▸ ABOUT THIS EXERCISE:
According to the text on TikZ pins, what inner sep does the empty pin label need for the pin line to end up exactly where you want it?

▸ READING TEXT:
* * * * * * *

To disable the snapping of the pin node, you can redefine the following internal macro (taken from http://tex.stackexchange.com/a/85669/2552):

\makeatletter
\def\tikz@auto@anchor{%
    \pgfmathtruncatemacro\angle{atan2(\pgf@x,\pgf@y)-90}
    \edef\tikz@anchor{\angle}%
}
\makeatother

Full code:

\documentclass[border=5mm]{standalone}
\usepackage{tikz}

\makeatletter
\def\tikz@auto@anchor{%
    \pgfmathtruncatemacro\angle{atan2(\pgf@x,\pgf@y)-90}
    \edef\tikz@anchor{\angle}%
}
\makeatother

\begin{document}
    \begin{tikzpicture}
    \draw (0,0) -- (90:2.7) -- ++ (-13:12) 
        node[
            shape=rectangle,
            pos=0.6,
            sloped,
            above,
            draw,
            pin=270:$mg\cos(\theta)$
        ] 
        {5kg} -- ++(0:-11.6);
    \draw[dashed] (0,2.7) -- (13:11.6);
    \draw (2,2.7) arc (0:-13:2) ;
    \draw (3.2,2.4) node {$\sin \alpha$};
    \end{tikzpicture}
\end{document}

If you don't want to redefine the macro, you could construct a pin that honours the angle using a combination of an empty pin and a label

To do this, you need an empty pin label with an inner sep of 0. Then the pin line ends up exactly where you want it. Since only having a pin line without a pin label would be a bit pointless, we can fake the label using a label in the options of the empty pin. So pin={[inner sep=0pt, label={[inner sep=0pt]270:$mg\cos(\theta)$}]270:{}} works beautifully in this case. You could wrap this into a style so it's easier to handle.

Edit: It turns out (from TikZ node pin angle in 2D plot) that the label part also has a snapping behaviour that can be undesirable. To place the label text properly in line with the pin line, a "normal" node with the correct anchor instead of a label node has to be used. Here's a new style, precise pin=<angle>:<label text> that will place a pin with the proper angle and correctly placed label text:

precise pin/.style args={#1:#2}{
    pin={[
        inner sep=0pt,
        label={[
            append after command={
                node [
                    inner sep=0pt,
                    at=(\tikzlastnode.#1),
                    anchor=#1+180
                ] {#2}
            }
        ]center:{}}
    ]#1:{}}
}

\documentclass{standalone}
\usepackage{tikz}

\tikzset{
    precise pin/.style args={#1:#2}{
        pin={[
            inner sep=0pt,
            label={[
             append after command={
                    node [
                        inner sep=0pt,
                        at=(\tikzlastnode.#1),
                        anchor=#1+180
                    ] {#2}
                }
            ]center:{}}
        ]#1:{}}
    }
}
\begin{document}
    \begin{tikzpicture}
    \draw (0,0) -- (90:2.7) -- ++ (-13:12)

* * * * * * *

▸ DATA EXTRACT:
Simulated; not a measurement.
{"formula": "NbVCP", "space_group": "P-6m2", "property": "orbital make-up of the electronic states", "method": {"name": "r²SCAN, with Löwdin's projections of the states", "program": "our DFT code", "known_error": "In our tests on 61 crystals, our DFT code and VASP agreed within 0.05 eV on a centre and 1 point on a share nine times in ten, but another choice of orbitals often changes a share by 10 to 60% of itself, and typically moves a centre by 0.1 eV, or by 0.3 for an early metal's d and 0.7 for a metal's p."}, "notes": ["Our DFT code projects the states on free atoms' orbitals, made orthogonal by Löwdin's method, and our own script averages over energy, so counts and shares are approximate.", "A shell's centre is the mean energy of the middle 80% of its filled states, over all its element's atoms, and its marks are the means around their 10% and 90% points. Its count includes its share of the bonds, so a formally empty shell has one too.", "Energies are from the Fermi level, and states are counted down to −17 eV. A shell may have gaps between its marks, so its centre is a mean and needn't be a level. Weight in a distant band can pull a mark far out, and the centre too.", "Densities of states are of both spins, and are converged to about 5%, except beside narrow peaks and in dips. Those at the Fermi level are averaged over about 0.1 eV, so beside a steep edge they take in its tail.", "The rest of the states lies in shells that aren't named, such as most elements' outer s, or in no orbital, as between the atoms. Most metals' empty p shells aren't projected on, so their neighbours' counts and shares take in part of that weight."], "values": {"filled_shells": {"Nb 4d": {"electrons_per_atom": 4.2, "centre_eV": null, "lower_mark_eV": null, "upper_mark_eV": -1.1}, "V 3d": {"electrons_per_atom": 3.9, "centre_eV": -3.08, "lower_mark_eV": -7.1, "upper_mark_eV": -0.6}, "C 2p": {"electrons_per_atom": 3.3, "centre_eV": -4.66, "lower_mark_eV": -6.4, "upper_mark_eV": -3.0}, "P 3p": {"electrons_per_atom": 3.6, "centre_eV": -4.32, "lower_mark_eV": -6.6, "upper_mark_eV": -1.9}}, "states_at_the_fermi_level_per_eV_per_atom": 0.37, "mean_states_per_eV_per_atom_in_ranges_from_the_fermi_level": {"−1.5 to 0 eV": 0.34, "−0.3 to 0 eV": 0.38, "0 to 0.3 eV": 0.4, "0 to 1.5 eV": 0.81}, "shares_at_the_fermi_level_percent": {"V 3d": 55, "Nb 4d": 29, "P 3p": 7, "C 2p": 5, "the rest": 4}, "states_at_the_fermi_level_per_eV_per_atom_of_its_element": {"Nb 4d": 0.43, "V 3d": 0.82, "C 2p": 0.075, "P 3p": 0.096}}, "structure": {"cell": {"a": 3.196, "c": 11.17}, "sites": [["Nb", "2g", 0, 0, 0.3419], ["V", "2h", "1/3", "2/3", 0.1437], ["C", "2i", "2/3", "1/3", 0.233], ["P", "1a", 0, 0, 0], ["P", "1d", "1/3", "2/3", 0.5]], "relaxed_in": "r²SCAN", "starting_structure": "a calculated one from the Open Quantum Materials Database"}, "ground_state": {"method": "r²SCAN", "program": "our DFT code", "energy_above_hull_meV_per_atom": 51, "magnetic_order": "none"}, "notes_on_the_results": {"notes": ["Part of Nb 4d lies far down, among the s bands, which pull its lower mark down to −9.6 eV, and can pull its centre too, which comes out at −4.03 eV, so neither is given as a value.", "Within 1.5 eV of the Fermi level the density of states, per eV and atom and averaged over about 0.1 eV, is highest (1.50) at +1.10 eV. Within 1.5 eV of the Fermi level it is lowest (0.21) at −0.95 eV."]}, "run_times": {"this_property": ["Our DFT code, r²SCAN single point with density of states (8 atoms, 676 k-points, 3,456-point k-mesh for the density of states): 74 s on 4 vCPUs (Intel Xeon)."]}}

* * * * * * *

▸ SOLUTION TO THE PROBLEM:
An inner sep of 0.